Prompt — Only those lines in the data below from the line containing "around the tantalum" through the line containing "Ni nearest-neighbour distance", both included, should be restated word for word.

Task inputs —
··········
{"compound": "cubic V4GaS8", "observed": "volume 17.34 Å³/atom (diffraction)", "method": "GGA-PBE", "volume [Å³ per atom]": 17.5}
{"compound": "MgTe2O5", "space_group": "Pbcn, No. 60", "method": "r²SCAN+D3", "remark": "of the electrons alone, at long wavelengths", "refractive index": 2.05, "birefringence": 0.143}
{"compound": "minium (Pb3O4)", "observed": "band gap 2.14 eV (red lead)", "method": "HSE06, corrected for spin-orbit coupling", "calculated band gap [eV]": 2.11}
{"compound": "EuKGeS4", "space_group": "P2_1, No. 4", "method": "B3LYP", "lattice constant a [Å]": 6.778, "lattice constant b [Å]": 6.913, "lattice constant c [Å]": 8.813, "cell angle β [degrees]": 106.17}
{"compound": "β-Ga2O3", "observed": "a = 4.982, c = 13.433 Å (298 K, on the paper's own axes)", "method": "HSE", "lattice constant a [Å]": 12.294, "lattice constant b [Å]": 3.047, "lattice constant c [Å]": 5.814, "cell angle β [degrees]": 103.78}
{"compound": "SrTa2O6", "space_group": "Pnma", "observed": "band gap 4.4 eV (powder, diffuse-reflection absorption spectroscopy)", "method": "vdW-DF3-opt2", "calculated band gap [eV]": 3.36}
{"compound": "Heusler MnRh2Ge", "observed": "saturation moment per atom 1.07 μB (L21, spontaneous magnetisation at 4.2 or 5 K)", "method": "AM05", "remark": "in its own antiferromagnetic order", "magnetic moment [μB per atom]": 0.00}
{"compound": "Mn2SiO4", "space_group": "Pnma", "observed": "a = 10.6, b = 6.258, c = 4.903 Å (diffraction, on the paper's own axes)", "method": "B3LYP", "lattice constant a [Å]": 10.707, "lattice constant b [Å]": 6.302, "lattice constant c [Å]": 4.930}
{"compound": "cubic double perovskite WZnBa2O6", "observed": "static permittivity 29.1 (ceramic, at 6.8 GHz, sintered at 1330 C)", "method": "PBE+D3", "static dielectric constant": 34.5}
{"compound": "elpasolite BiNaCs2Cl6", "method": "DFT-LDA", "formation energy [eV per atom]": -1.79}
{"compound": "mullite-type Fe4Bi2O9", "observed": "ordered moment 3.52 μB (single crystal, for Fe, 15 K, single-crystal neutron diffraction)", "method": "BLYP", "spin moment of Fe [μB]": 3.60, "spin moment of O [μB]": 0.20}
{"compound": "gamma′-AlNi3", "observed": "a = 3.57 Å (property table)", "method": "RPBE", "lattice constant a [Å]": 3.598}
··········
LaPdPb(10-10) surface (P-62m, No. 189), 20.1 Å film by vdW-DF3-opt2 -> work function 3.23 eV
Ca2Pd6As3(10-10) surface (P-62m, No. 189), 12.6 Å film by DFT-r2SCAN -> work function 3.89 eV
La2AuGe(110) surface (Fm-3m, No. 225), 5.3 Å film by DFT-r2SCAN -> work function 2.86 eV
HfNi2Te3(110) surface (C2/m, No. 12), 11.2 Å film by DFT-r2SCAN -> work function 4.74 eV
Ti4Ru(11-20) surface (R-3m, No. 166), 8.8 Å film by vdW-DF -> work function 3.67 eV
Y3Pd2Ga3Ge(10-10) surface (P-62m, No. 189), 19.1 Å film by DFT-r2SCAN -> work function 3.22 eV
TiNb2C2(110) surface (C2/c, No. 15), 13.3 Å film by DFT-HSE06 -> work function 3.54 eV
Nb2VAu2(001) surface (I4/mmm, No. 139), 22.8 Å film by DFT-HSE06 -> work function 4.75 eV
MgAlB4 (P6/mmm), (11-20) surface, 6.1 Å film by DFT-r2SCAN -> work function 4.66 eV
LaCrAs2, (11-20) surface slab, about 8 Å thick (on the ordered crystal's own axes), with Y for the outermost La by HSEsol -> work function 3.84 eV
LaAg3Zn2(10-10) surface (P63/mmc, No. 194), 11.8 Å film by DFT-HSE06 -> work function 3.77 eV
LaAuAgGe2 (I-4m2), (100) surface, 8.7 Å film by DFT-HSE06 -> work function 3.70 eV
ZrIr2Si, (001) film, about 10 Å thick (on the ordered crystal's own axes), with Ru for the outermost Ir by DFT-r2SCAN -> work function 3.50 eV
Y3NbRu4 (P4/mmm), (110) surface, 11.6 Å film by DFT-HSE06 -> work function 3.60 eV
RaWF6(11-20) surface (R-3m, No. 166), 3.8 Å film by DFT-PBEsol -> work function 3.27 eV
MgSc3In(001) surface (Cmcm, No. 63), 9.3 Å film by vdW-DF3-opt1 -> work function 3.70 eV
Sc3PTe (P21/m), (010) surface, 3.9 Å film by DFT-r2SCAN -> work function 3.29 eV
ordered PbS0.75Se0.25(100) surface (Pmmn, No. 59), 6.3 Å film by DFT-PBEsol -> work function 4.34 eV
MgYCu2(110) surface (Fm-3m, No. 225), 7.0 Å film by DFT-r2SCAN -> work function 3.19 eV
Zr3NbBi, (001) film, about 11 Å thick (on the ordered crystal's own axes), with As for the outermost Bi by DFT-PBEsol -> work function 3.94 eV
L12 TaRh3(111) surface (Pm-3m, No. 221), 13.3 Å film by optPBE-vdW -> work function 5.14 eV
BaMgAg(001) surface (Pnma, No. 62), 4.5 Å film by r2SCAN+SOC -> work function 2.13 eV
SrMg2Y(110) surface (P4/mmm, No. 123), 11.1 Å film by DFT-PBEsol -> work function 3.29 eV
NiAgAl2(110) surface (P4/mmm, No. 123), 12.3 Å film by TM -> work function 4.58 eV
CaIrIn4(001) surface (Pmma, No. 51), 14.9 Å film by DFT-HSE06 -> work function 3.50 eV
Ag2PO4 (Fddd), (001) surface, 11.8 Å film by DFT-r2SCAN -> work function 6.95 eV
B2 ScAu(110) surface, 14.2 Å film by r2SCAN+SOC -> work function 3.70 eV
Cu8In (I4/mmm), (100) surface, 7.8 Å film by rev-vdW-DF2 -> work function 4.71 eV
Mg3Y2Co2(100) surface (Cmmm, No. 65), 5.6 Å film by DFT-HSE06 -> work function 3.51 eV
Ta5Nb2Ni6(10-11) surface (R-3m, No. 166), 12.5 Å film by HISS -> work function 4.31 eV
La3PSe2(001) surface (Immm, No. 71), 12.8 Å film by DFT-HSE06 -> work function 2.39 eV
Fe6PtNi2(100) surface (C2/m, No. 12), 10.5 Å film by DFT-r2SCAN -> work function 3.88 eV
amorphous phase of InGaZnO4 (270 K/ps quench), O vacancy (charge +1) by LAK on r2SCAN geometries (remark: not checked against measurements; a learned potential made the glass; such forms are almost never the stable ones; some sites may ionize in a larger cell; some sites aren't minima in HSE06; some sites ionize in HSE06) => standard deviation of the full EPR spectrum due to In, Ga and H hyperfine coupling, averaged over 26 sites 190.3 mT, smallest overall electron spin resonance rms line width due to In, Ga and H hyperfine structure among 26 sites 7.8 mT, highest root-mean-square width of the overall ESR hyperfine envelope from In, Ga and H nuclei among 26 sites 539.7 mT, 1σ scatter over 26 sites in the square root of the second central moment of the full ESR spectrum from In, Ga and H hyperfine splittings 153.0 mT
··········
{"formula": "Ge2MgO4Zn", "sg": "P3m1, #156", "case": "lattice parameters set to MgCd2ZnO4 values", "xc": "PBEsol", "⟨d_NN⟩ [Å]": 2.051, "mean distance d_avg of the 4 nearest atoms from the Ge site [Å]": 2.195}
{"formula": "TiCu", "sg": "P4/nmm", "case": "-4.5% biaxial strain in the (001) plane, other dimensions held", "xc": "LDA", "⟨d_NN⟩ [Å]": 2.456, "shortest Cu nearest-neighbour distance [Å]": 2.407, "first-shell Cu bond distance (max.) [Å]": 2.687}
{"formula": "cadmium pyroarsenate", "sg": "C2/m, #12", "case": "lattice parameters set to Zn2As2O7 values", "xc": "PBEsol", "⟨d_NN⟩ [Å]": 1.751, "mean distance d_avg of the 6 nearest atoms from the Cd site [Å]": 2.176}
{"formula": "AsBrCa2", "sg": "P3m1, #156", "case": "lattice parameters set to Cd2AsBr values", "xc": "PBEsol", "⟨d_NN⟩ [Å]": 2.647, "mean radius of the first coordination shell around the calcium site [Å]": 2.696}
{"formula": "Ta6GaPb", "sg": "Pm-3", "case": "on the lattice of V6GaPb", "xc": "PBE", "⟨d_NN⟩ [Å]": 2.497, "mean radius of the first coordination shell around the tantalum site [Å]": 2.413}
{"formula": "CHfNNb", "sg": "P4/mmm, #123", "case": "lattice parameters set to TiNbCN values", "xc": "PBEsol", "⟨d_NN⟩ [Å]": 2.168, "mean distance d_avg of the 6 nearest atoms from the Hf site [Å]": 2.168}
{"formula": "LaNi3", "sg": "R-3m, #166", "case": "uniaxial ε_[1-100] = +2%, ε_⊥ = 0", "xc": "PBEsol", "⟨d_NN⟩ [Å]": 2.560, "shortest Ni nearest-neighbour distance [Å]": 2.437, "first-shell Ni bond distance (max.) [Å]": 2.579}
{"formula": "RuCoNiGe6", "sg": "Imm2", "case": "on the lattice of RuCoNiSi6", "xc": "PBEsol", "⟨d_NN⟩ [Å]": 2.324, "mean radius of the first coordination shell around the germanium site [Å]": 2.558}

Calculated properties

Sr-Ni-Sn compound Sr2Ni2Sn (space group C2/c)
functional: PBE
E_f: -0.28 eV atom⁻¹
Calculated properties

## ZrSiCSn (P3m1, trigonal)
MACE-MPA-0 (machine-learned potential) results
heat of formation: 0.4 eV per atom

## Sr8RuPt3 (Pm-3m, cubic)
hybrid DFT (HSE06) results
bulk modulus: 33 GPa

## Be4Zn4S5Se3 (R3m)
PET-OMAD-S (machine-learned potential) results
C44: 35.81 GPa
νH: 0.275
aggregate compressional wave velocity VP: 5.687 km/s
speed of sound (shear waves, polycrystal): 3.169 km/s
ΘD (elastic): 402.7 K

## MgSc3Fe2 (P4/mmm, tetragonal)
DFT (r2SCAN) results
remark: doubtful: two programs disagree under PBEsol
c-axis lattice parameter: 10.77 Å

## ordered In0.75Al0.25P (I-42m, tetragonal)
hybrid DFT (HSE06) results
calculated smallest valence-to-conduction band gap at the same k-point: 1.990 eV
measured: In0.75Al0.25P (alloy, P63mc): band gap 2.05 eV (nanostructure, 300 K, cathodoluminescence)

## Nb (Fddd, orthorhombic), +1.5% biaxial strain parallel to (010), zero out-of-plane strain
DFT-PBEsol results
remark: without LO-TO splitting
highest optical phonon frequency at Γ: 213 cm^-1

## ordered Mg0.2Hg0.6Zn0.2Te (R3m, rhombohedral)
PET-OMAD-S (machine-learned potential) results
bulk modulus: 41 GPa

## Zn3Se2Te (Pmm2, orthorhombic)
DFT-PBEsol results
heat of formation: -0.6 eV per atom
··········
Exercise answer —
{"formula": "Ta6GaPb", "sg": "Pm-3", "case": "on the lattice of V6GaPb", "xc": "PBE", "⟨d_NN⟩ [Å]": 2.497, "mean radius of the first coordination shell around the tantalum site [Å]": 2.413}
{"formula": "CHfNNb", "sg": "P4/mmm, #123", "case": "lattice parameters set to TiNbCN values", "xc": "PBEsol", "⟨d_NN⟩ [Å]": 2.168, "mean distance d_avg of the 6 nearest atoms from the Hf site [Å]": 2.168}
{"formula": "LaNi3", "sg": "R-3m, #166", "case": "uniaxial ε_[1-100] = +2%, ε_⊥ = 0", "xc": "PBEsol", "⟨d_NN⟩ [Å]": 2.560, "shortest Ni nearest-neighbour distance [Å]": 2.437, "first-shell Ni bond distance (max.) [Å]": 2.579}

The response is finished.